The nine studies and further materials presented in this volume provide a detailed look on the various aspects of Kim Sisŭp’s life and work as well as a reflection of both traditional and modern narratives surrounding his legacy. Contributors are: Vladimír Glomb, Gregory N. Evon, Dennis Wuerthner, Barbara Wall, Kim Daeyeol, Miriam Löwensteinová, Anastasia A. Guryeva, Sixiang Wang, and Diana Yüksel.
Abstract
The study offers a close look at the sections in Kim Sisŭp’s collected works entitled “Writing” and “Books and Drawings”, which contain poems on artistic creativity and aesthetic thought. In these, Kim Sisŭp tries to voice his ideas concerning the process of creating a work, the relation between painting, calligraphy, writing and a song and describes his views on how to address a person’s senses through the appropriate means. The study deals also with other issues regarding features of the poet’s views on artistic works/texts being created and perceived, all considered within the context of Korean and more general East Asian literature. Kim Sisŭp’s view on literature is discussed together with a wealth of material on the same topic by other Korean authors of the Koryŏ and Chosŏn eras.
Abstract
As one of the Six Surviving Subjects (saengyuksin), Kim Sisŭp has long been identified with loyalism, but such a multifaceted figure resists reduction to a single label.

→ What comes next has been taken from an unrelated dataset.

Within r2SCAN+U with independent particles and HSE06's gap, spinel Ni2GeO4 (gap: HSE06, wavelength: 589, thickness: 500) is found to have an absorption coefficient at 589 nm of 0.00 per μm, a theoretical maximum solar cell efficiency for a film 500 nm thick of 0.0 %, a high-frequency dielectric constant ε∞ in the independent-particle approximation of 3.94 and an Abbe number of 33.7. CdZnGe2P4 (I-4) was studied in HSE06, where its E_f equals -0.21 eV atom⁻¹. tetragonal La1 Mn1 Si1 (P4/nmm) was studied in PBEsol, where its compression modulus equals 59 GPa. TaNb3Ni2 (Fmm2) was studied in r2SCAN, where its E_f equals -0.19 eV atom⁻¹. cubic C1 Sn1 Ti3 (Pm-3m) was studied in r2SCAN, where its E_f equals -0.65 eV atom⁻¹. The (101) facet of tetragonal H5 K2 Ni1 (P4/mmm) (non-spin-polarized) was studied in r2SCAN, where its ionisation energy equals 2.99 eV. rhombohedral Co3 Fe1 Ni3 (R3) was studied in r2SCAN, where its average volume per atom equals 10.8 Å³ per atom. CaNi4As3 (Pnma) was studied in r2SCAN, where its density ρ equals 6.70 g/cm3, its formation energy ΔEcp relative to the most competing phases equals 27 meV per atom, its cohesive energy (E_coh) equals 4.20 eV atom⁻¹ and its total DOS at the Fermi energy equals 0.62 per eV per atom.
Within PET-OMat-S+D3(BJ) (machine-learned potential), Ga8Te4SeS3 (space group P3m1) (remark: doubtful: the cell and its end members may not have kept one structure) is found to have a Ga2TeSe–Ga2TeS mixing energy (P-6m2 endmembers as reference) of 1.592 meV atom⁻¹.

This chapter examines the construction of Kim Sisŭp’s memory as a loyalist figure during the Chosŏn period, one which coalesced only gradually over the centuries after his death. By dissecting the process of Kim’s elevation, it teases out critical aspects of early Chosŏn political culture, in particular the shifting ground between Confucian moral ideals and the authority of Korean kingship, as well as the domination of the sarim-centered narratives in the historiography of early Chosŏn history. They point to how the Chosŏn past has been filtered by the agendas of historical actors that framed political conflict in moral terms. The result was in a historical record that is less documentary than recursive—that is to say, how historical memory became site of repeated revisionism is what explains Kim Sisŭp’s eventual apotheosis as an exemplary loyalist.